HOUSTON, Dec. 12 -- Energy prices rose Dec. 11 as the Federal Open Market Committee cut the benchmark federal funds rate by a quarter-point to 4.25% and an ice storm knocked out electrical power in Oklahoma, shutting in key crude pipelines at the Cushing oil hub.

Reduction of the Federal Reserve rate generally was anticipated by traders and economists. The FOMC also trimmed the discount rate by a quarter-point to 4.75%.

"Crude was up on news of four crude oil pipelines and a storage terminal shut-in at the nation's most important oil hub at Cushing, Okla., as a severe ice storm knocked out power, leaving much of the state without power," said analysts in the Houston office of Raymond James & Associates Inc.
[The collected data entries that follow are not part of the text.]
Estimates, from a fitted model

# ML-estimated lattice constant a [Å]
cerium gallium zinc sulfide (Ce3GaZnS7) (P6_3, #173) | 10.3
ErGeCo (P4/nmm, #129) | 5.18
SmGe2Pt2 (I4/mmm, #139) | 4.32
Rb2TaF6 (P-31m) | 6.5
strontium gadolinium boride (Sr4GdB8) (I4/mmm, #139) | 5.43
intermetallic SrBeSn (P6_3/mmc, #194) | 4.49
intermetallic Ag0.95In0.05 (Fm-3m, #225) | 7.0
sodium rhodium carbide (Na2RhC2) (P-3m1, #164) | 4.36
NdTeI (P4/nmm, #129) | 4.88
Mg2Ag2S3O12 (P213) | 8.1
LaBPt3 (P4mm) | 4.11
Cs3NbO3.2Se0.8 (P-43m) | 8.6
rubidium zirconium arsenide (RbZr2As2) (I4/mmm, #139) | 4.08
yttrium aluminum iodide (YAlI) (P-3m1, #164) | 4.19
CrAsCo (P-62m, #189) | 6.16
holmium rhodium silicide (HoRh6Si4) (P-6m2, #187) | 7.0
NaCa2LaGe4O12 (Pm-3m) | 6.5
intermetallic TbFeRh (P6_3/mmc, #194) | 5.91
intermetallic Ca3Pd1.6Ir0.4 (R-3, #148) | 10.2
strontium niobium cobalt oxide (Sr2Nb0.72Co0.28O4) (I4/mmm, #139) | 4.81
strontium cobalt nickel arsenide (SrCo1.89Ni0.11As2) (I4/mmm, #139) | 3.96
europium gallium iodide (Eu3GaI3) (I4_132, #214) | 10.6
intermetallic Hf2CuIr5 (P4/ncc, #130) | 4.40
cesium potassium lead fluoride (CsK0.21Pb0.9F2.79) (Pm-3m, #221) | 5.24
Approximate values from a learned model for possibly hypothetical materials (not calculations):

ML-DFT-r2SCAN predicts that Ba2Ca5 in #166 has a bulk modulus of 13.5 GPa.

Surrogate-model predictions for known or invented materials (not simulated directly)

Calculations on Sc on Ti's site in SrTi6O13 in C2 with an ML model of the study of a defect (r2SCAN, against HSE06's band edges) (remark: further charges may be stable) yield an E_form (mid-gap Fermi level, growth conditions favoring the defect) of 0.68 eV.
Calculations on monoclinic PtGeTe3 in Cm, No. 8 with ML-r2SCAN+rVV10 yield a heat of formation of -0.21 eV per atom.
Calculations on triclinic SrMnSe2S in P-1, No. 2 with ML-HSE06 yield an optical dielectric constant of 11.9.
With ML-r2SCAN, we obtain for a rhombohedral NiV(02-21) slab in R-3m, No. 166 an E_vac − EF of 4.34 eV.
Calculations on an orthorhombic PdCuP2(011) slab in Pmmn, No. 59 with ML-r2SCAN yield an E_vac − EF of 5.08 eV.
Calculations on tetragonal Pt5RhSi in P4/mmm, No. 123 with ML-PBEsol yield a modulus of rigidity of 82 GPa.
Calculations on N on O's site in AlNbO4 in P2/c with ML-r2SCAN with HSE06 band edges (remark: further charges may be stable) yield a (0/−) charge transition level above the VBM of 2.11 eV.
With ML-r2SCAN, we obtain for monoclinic Mg4BeHf10O25 in P2/c, No. 13 an optical dielectric constant of 3.95.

Enbridge Inc. shut in each of its 125,000 b/d Ozark and Spearhead pipelines from Cushing to Illinois and Magellan Midstream Partners LP closed its 115,000 b/d Osage pipeline from Cushing to Kansas (OGJ Online, Dec. 11, 2007).

"The Osage pipeline and one storage terminal was able to resume operations early yesterday afternoon and the Ozark and Spearhead pipelines are expected to be up today, leaving the Seaway pipeline as the only line remaining out of service," Raymond James analysts reported Dec. 12. Seaway Crude Pipeline Co. operates the main pipeline artery for transporting imported crude from the Texas Gulf Coast to Cushing, a delivery point for the New York Mercantile Exchange Crude.
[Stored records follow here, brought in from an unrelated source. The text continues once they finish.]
Estimates from a network trained on simulations for known or invented materials:

ML-r²SCAN run on TaRu₅Al₄ in P4/mmm, No. 123 finished: 11 component of the elastic stiffness tensor in Voigt notation = 394 GPa
ML-r2SCAN+rVV10 run on Ag2NiVSe4 in P-42m finished: 11 component of the elastic stiffness tensor in Voigt notation = 50 GPa
ML-r²SCAN run on Ge3S2 in R-3m finished: 11 component of the elastic stiffness tensor in Voigt notation = 113 GPa
ML-r²SCAN run on SnNi₂S₄ in P2₁/m, No. 11 finished: 11 component of the elastic stiffness tensor in Voigt notation = 91 GPa
ML-r²SCAN run on WCo₇ in P2₁/c, No. 14 finished: 11 component of the elastic stiffness tensor in Voigt notation = 355 GPa
ML-r2SCAN+U run on Ca₃(TaO₄)₂ in P2₁/c, No. 14 finished: 11 component of the elastic stiffness tensor in Voigt notation = 210 GPa
ML-r²SCAN run on AlNi₁₂Bi₄Sb₂ in Pm, No. 6 finished: 11 component of the elastic stiffness tensor in Voigt notation = 176 GPa
ML-r²SCAN run on NbRh3Hf2 in P4/mmm finished: 11 component of the elastic stiffness tensor in Voigt notation = 294 GPa
ML-r²SCAN run on Sn₃Ni₂Sb₄ in C2/m, No. 12 finished: 11 component of the elastic stiffness tensor in Voigt notation = 107 GPa
ML-r²SCAN run on SrAg2ZnAl in Imm2 finished: 11 component of the elastic stiffness tensor in Voigt notation = 89 GPa
ML-r2SCAN+rVV10 and r2SCAN run on Ag₂Al₂SSe₃ in C2, No. 5 finished: 11 component of the elastic stiffness tensor in Voigt notation = 85 GPa
ML-r²SCAN run on AgNbF₆ in R3̄, No. 148 finished: 11 component of the elastic stiffness tensor in Voigt notation = 15 GPa
ML-r²SCAN run on Y₈Zr₇Co₇N₂₁ in P4₃32, No. 212 finished: 11 component of the elastic stiffness tensor in Voigt notation = 326 GPa
ML-r²SCAN run on Ca5Sn8B12Os5 in Cm finished: 11 component of the elastic stiffness tensor in Voigt notation = 202 GPa
ML-r2SCAN+rVV10 run on Ca₂ScInSe₅ in Cmc2₁, No. 36 finished: 11 component of the elastic stiffness tensor in Voigt notation = 104 GPa
ML-r²SCAN run on Y₃Ni₂Ag₄ in C2/m, No. 12 finished: 11 component of the elastic stiffness tensor in Voigt notation = 108 GPa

Compound	Symmetry	System	Theory	Remark	Result
film of CaO (100) on CdP₂ (010)	-	-	ML-r²SCAN+rVV10	this method failed a lab check	separation work 0.53 J/m^2
trigonal La₂O₃ (011̄1) covered by Nb (100)	-	-	ML-r²SCAN+rVV10 with HSE06 band edges	this method failed a lab check	electron injection barrier 1.13 eV
AlN₂ZnZr₄	P6̄m2	neutral N monovacancy (V(N)), N-rich	ML-r2SCAN	-	formation energy E_f 4.57 eV
HfTe₂/ML BiOI	-	-	ML-r²SCAN+rVV10 with HSE06 band edges	this method failed a lab check	electron injection barrier 0.05 eV
MoN₄Zr₃(201) surface	Cmmm	-	ML-RPBE	-	RPBE-calculated hydrogen adsorption energy ΔE_H* -0.39 eV
P₂Zn(100) surface	Pna2₁	from the bulk band edges	ML-r2SCAN	-	E_vac − E_VBM 5.01 eV
film of SrMg₂As₂ (0001) on SiC (110) [F4̄3m]	-	-	ML-r²SCAN+rVV10	this method failed a lab check	separation work 1.56 J/m^2
Cu₇RhS₁₁Sb₂Sr	P1̄	neutral S monovacancy (V(S)), S-rich	ML-r2SCAN	-	formation energy E_f 1.26 eV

Properties predicted by machine learning (not simulated directly)

ML-r²SCAN run on stack with a mixed oxide of titanium (50%) and phosphorus (50%) between amorphous SiO2 and amorphous HfO2 (remark: a learned potential made the glass; this method failed a lab check; the HfO2 is largely crystalline) finished: threshold voltage shift = -0.302 V
ML-r2SCAN+rVV10 run on AlF3(10−10) (rhombohedral trifluoride structure)–Ti(0001) interface (remark: this method failed a lab check) finished: interfacial cleavage energy = 1.45 J m-2
ML-r2SCAN and r2SCAN+rVV10 run on tetragonal CdZnS2 in P-4m2, no. 115 finished: total (electronic + ionic) dielectric constant = 8.9
ML-r2SCAN+rVV10 run on amorphous Hf44Si29Nb22Ta5 oxide (remark: a learned potential made the glass) finished: tensile modulus = 93 GPa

RbYO2 [R-3m]
functional: ML-r2SCAN shifted to the HSE06 gap
no(589 nm): 1.86

Y3SAu2In3 [P-62m]
functional: ML-r2SCAN
ΔHf (incl. SOC): -1.03 eV per atom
Output of a DFT surrogate for known or invented materials.

Calculations on ScMnO4 (space group P21/c) with ML-r²SCAN+rVV10, without spin-orbit coupling, averaged at 300 K, over all directions yield a ⟨m_h*⟩ of 2.9 m_0.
Machine-learning estimates (not first-principles results).

We ran ML-r²SCAN on a KGa$_{2}$Ge(001) slab (No. 129) and found that its meta-GGA (r2SCAN) adsorption energy for *O is -0.08 eV. When a Ta$_{2}$AlC(01-15) slab (No. 166) is calculated with ML-r²SCAN, the specific surface energy is 2.17 J m⁻². We ran ML-r2SCAN+rVV10 with HSE06 band edges on RbO(001) (Immm) on a Ge(110) (Fd-3m) substrate and found that its valence band offset E$_{v}$(RbO) − E$_{v}$(Ge) is -0.80 eV. When a Hf$_{8}$CN$_{4}$(0001) slab (No. 166) is calculated with ML-RPBE, the H adsorption energy (RPBE) is -1.17 eV. When amorphous Fe$_{41}$Ta$_{25}$C$_{27}$H$_{7}$ (at.%, ρ = 2.328 g/cm³) is calculated with ML-r2SCAN+rVV10 (remark: a learned potential made the glass), the Young's modulus (Y) is 209 GPa. When RbRuPbF$_{6}$ (No. 2) is calculated with ML-HSE06, the estimated band gap is 2.62 eV. When Ge$_{2}$Te$_{3}$ (No. 12) is calculated with ML-r2SCAN+rVV10 (remark: without LO-TO splitting), the ω$_{max}$(Γ) is 268 1/cm. When PAgBi (No. 216) is calculated with ML-PBEsol + SOC, the intrinsic resistivity at 300 K is 34.3 μΩ-cm. We ran ML-r²SCAN on amorphous Hf55Co29Zn16 oxide (remark: a learned potential made the glass) and found that its static dielectric constant is 17.8. When Pm-3m Ca3PN(110) on R-3m Sb2Te2Se(0001) is calculated with ML-r2SCAN+rVV10 with HSE06 band edges, the valence band offset E$_{v}$(Ca$_{3}$PN) − E$_{v}$(Sb$_{2}$Te$_{2}$Se) is 0.56 eV. When MgCdPdO4 (Imma) is calculated with ML-r²SCAN, the electronic dielectric constant is 5.77. When RbY$_{2}$MoS$_{5}$ (No. 12) (at a temperature of 300 K) is calculated with ML-r2SCAN+rVV10, the lattice thermal conductivity κ$_{pure}$ of isotopically pure material is 2.30 W/m·K. We ran ML-HSE06 on N on Te's site in Zn2Sn8Te2Se7S (P-1) (remark: further charges may be stable) and found that its acceptor level (0/-) above E$_{v}$ is 0.00 eV. When KCaRhCl$_{6}$ (No. 38) is calculated with ML-r2SCAN+rVV10, the m$_{h}$ is 7.6 m_0. We ran ML-HSE06 on BaRaCaSeO$_{6}$ (No. 225) and found that its estimated band gap is 4.04 eV. When K2NaSb (F-43m) is calculated with ML-r2SCAN+rVV10, the formation energy from the elements is -0.56 eV per atom. We ran ML-r²SCAN on the interface between RhGa and GaP(001) and found that its energy per unit interface area is 1.06 J m⁻². When rubidium-site barium in Rb$_{3}$Cu$_{3}$P$_{2}$S$_{8}$ (No. 1) (defect formation energy minimized over growth conditions) is calculated with ML-r2SCAN with HSE06 band edges (remark: further charges may be stable), the formation energy (E$_{F}$ = E$_{g}$/2) is 1.07 eV. When ordered SnTe$_{0.5}$S$_{0.5}$ (No. 123) is calculated with ML-HSE06, the estimated band gap is 0.00 eV. We ran ML-r²SCAN on La$_{2}$O$_{2}$(CN$_{2}$) (No. 71) and found that its G-modulus is 23.3 GPa. We ran ML-r²SCAN on a neutral vacant copper site in Rh$_{8}$Cu$_{5}$B$_{4}$ (No. 65) (Cu-rich growth conditions) and found that its ΔE$_{f}$ is 1.09 eV. We ran ML-r2SCAN+rVV10 on the Ta$_{3}$SI$_{7}$ homobilayer (remark: this method failed a lab check) and found that its W$_{sep}$ is 0.262 J m⁻². We ran ML-HSE06 on Sr$_{4}$Ti$_{2}$Tl$_{2}$Pt$_{5}$ (No. 174) and found that its estimated band gap is 0.00 eV. When a ZrPdCuAl(10-10) slab (No. 187) is calculated with an ML model of the study of adsorption in HSE06 (starting from r2SCAN's structures), the HSE06-calculated fluorine adsorption energy ΔE_F is -2.33 eV.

Estimates, from a fitted model

# ML-estimated bandgap [electron volts]; ML-estimated formation enthalpy [eV/atom]; ML-estimated atomic volume Ω [Å³ per atom]; ML-estimated polycrystalline shear modulus [GPa]
Na₉Al₄ZnSb₇S₁₀ is 1.74 -0.92 25.6 13.5
Sr0.5Ba0.5Mn2Sb2 is 0.39 -0.59 27.7 22.1
YVS4 is 1.56 -1.42 22.0 21.6
Li0.1Zn0.8Ge1.2Ga0.9N3 is 3.18 -0.49 11.59 100
CsMg₄In₅Te₆Se₆ is 1.87 -0.86 31.5 12.8
Rb₃Tb₃Ge₃P₄S₁₉ is 2.88 -1.09 24.7 15.1
Na₂Ba₅W₃O₁₅ is 3.74 -2.84 14.49 51
Sr₃In₂O₅Cl₂ is 3.67 -2.60 17.02 38.4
Estimates, from a fitted model

Columns: ML-estimated optical dielectric constant; ML-estimated energy gap [eV]; ML-estimated static relative permittivity
Cs3HgI5, 3.4 3.07 6.7
MgNa2Sn3S8, 5.2 2.21 11.2
Al<sub>0.7</sub>In<sub>0.3</sub>N, 4.7 3.69 9.9
RbFe(SeO<sub>4</sub>)<sub>2</sub>, 3.3 2.45 8.5
Bi<sub>2</sub>CuIrO<sub>6</sub>, 9 0.85 25.1
Al<sub>0.9</sub>In<sub>0.1</sub>N, 4.3 4.96 9.7
Cs<sub>3</sub>KZnBr<sub>6</sub>, 2.7 5.43 6.0
KMn<sub>0.05</sub>Zn<sub>0.95</sub>F<sub>3</sub>, 2.1 6.66 8.5
Ag<sub>2</sub>WCl<sub>8</sub>, 4.0 2.45 7.0
Sr3Ge2O7, 3.1 4.79 9.9
Dy<sub>2</sub>Zr<sub>2</sub>O<sub>7</sub> (Fd-3m), 4.2 4.77 35.2
Mg0.32Nb1.68Pb1.83O6.39, 5.7 3.54 84
cadmium nitride (Cd<sub>3</sub>N<sub>2</sub>), 10 0.41 18.9
V<sub>4</sub>Sn<sub>0.2</sub>Ge<sub>0.8</sub>S<sub>8</sub>, 12 0.35 13.4
RbSbTeO6, 3.3 2.92 9.7
RbSrCeO3, 3.4 3.17 16.8
Li<sub>2</sub>Ni(MoO<sub>4</sub>)<sub>2</sub>, 4.1 2.58 10.4
SiZn<sub>3</sub>O<sub>5</sub>, 3.0 4.84 7.4
W<sub>2</sub>CS<sub>4</sub>, 11 1.45 12.2
Hf<sub>0.71</sub>Y<sub>0.29</sub>O<sub>1.9</sub>, 4.2 5.24 19.0
Ba<sub>2</sub>Ge<sub>0.1</sub>Si<sub>0.9</sub> (Pnma), 17 0.65 29.6
Sm<sub>2</sub>ZnO<sub>4</sub>, 4.0 4.31 15.4
Sn<sub>3</sub>P<sub>4</sub>, 15 0.87 23.7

Crude prices again were climbing in early trading Dec. 12 on NYMEX "due to the lingering Cushing issues and expectations that today's inventory data will show a decrease in crude inventories," said Raymond James analysts. Premarket natural gas futures prices also were up on expectations the Northeast will experience slightly lower temperatures and higher demand in the near term. "Even with warmer-than-normal weather forecasted in the next 2 weeks, we still expect to reduce the year-over-year storage surplus over the next month," they said.

Energy prices
The January contract for benchmark US light, sweet crudes traded as high as $90.55/bbl Dec. 11 on NYMEX before closing at $90.02/bbl, up $2.16 for the day. The February contract climbed $2.15 to $89.92/bbl. On the US spot market, West Texas Intermediate was up $2.16 to $90.03/bbl. Heating oil for January gained 4.56¢ to $2.52/gal on NYMEX. The January contract for reformulated blend stock for oxygenate blending (RBOB) increased by 4.13¢ to $2.29/gal.

The January natural gas contract picked up 5.3¢ to $7.09/MMbtu. On the US spot market, gas at Henry Hub, La., escalated 11.5¢, also to $7.09/MMbtu.

In London, the January IPE contract for North Sea Brent crude gained $1.95 to $89.99/bbl. The December gas oil contract, however, lost $3.75 to $784.75/tonne.

The average price for the Organization of Petroleum Exporting Countries' basket of 12 reference crudes increased by 45¢ to $84.64/bbl on Dec. 11.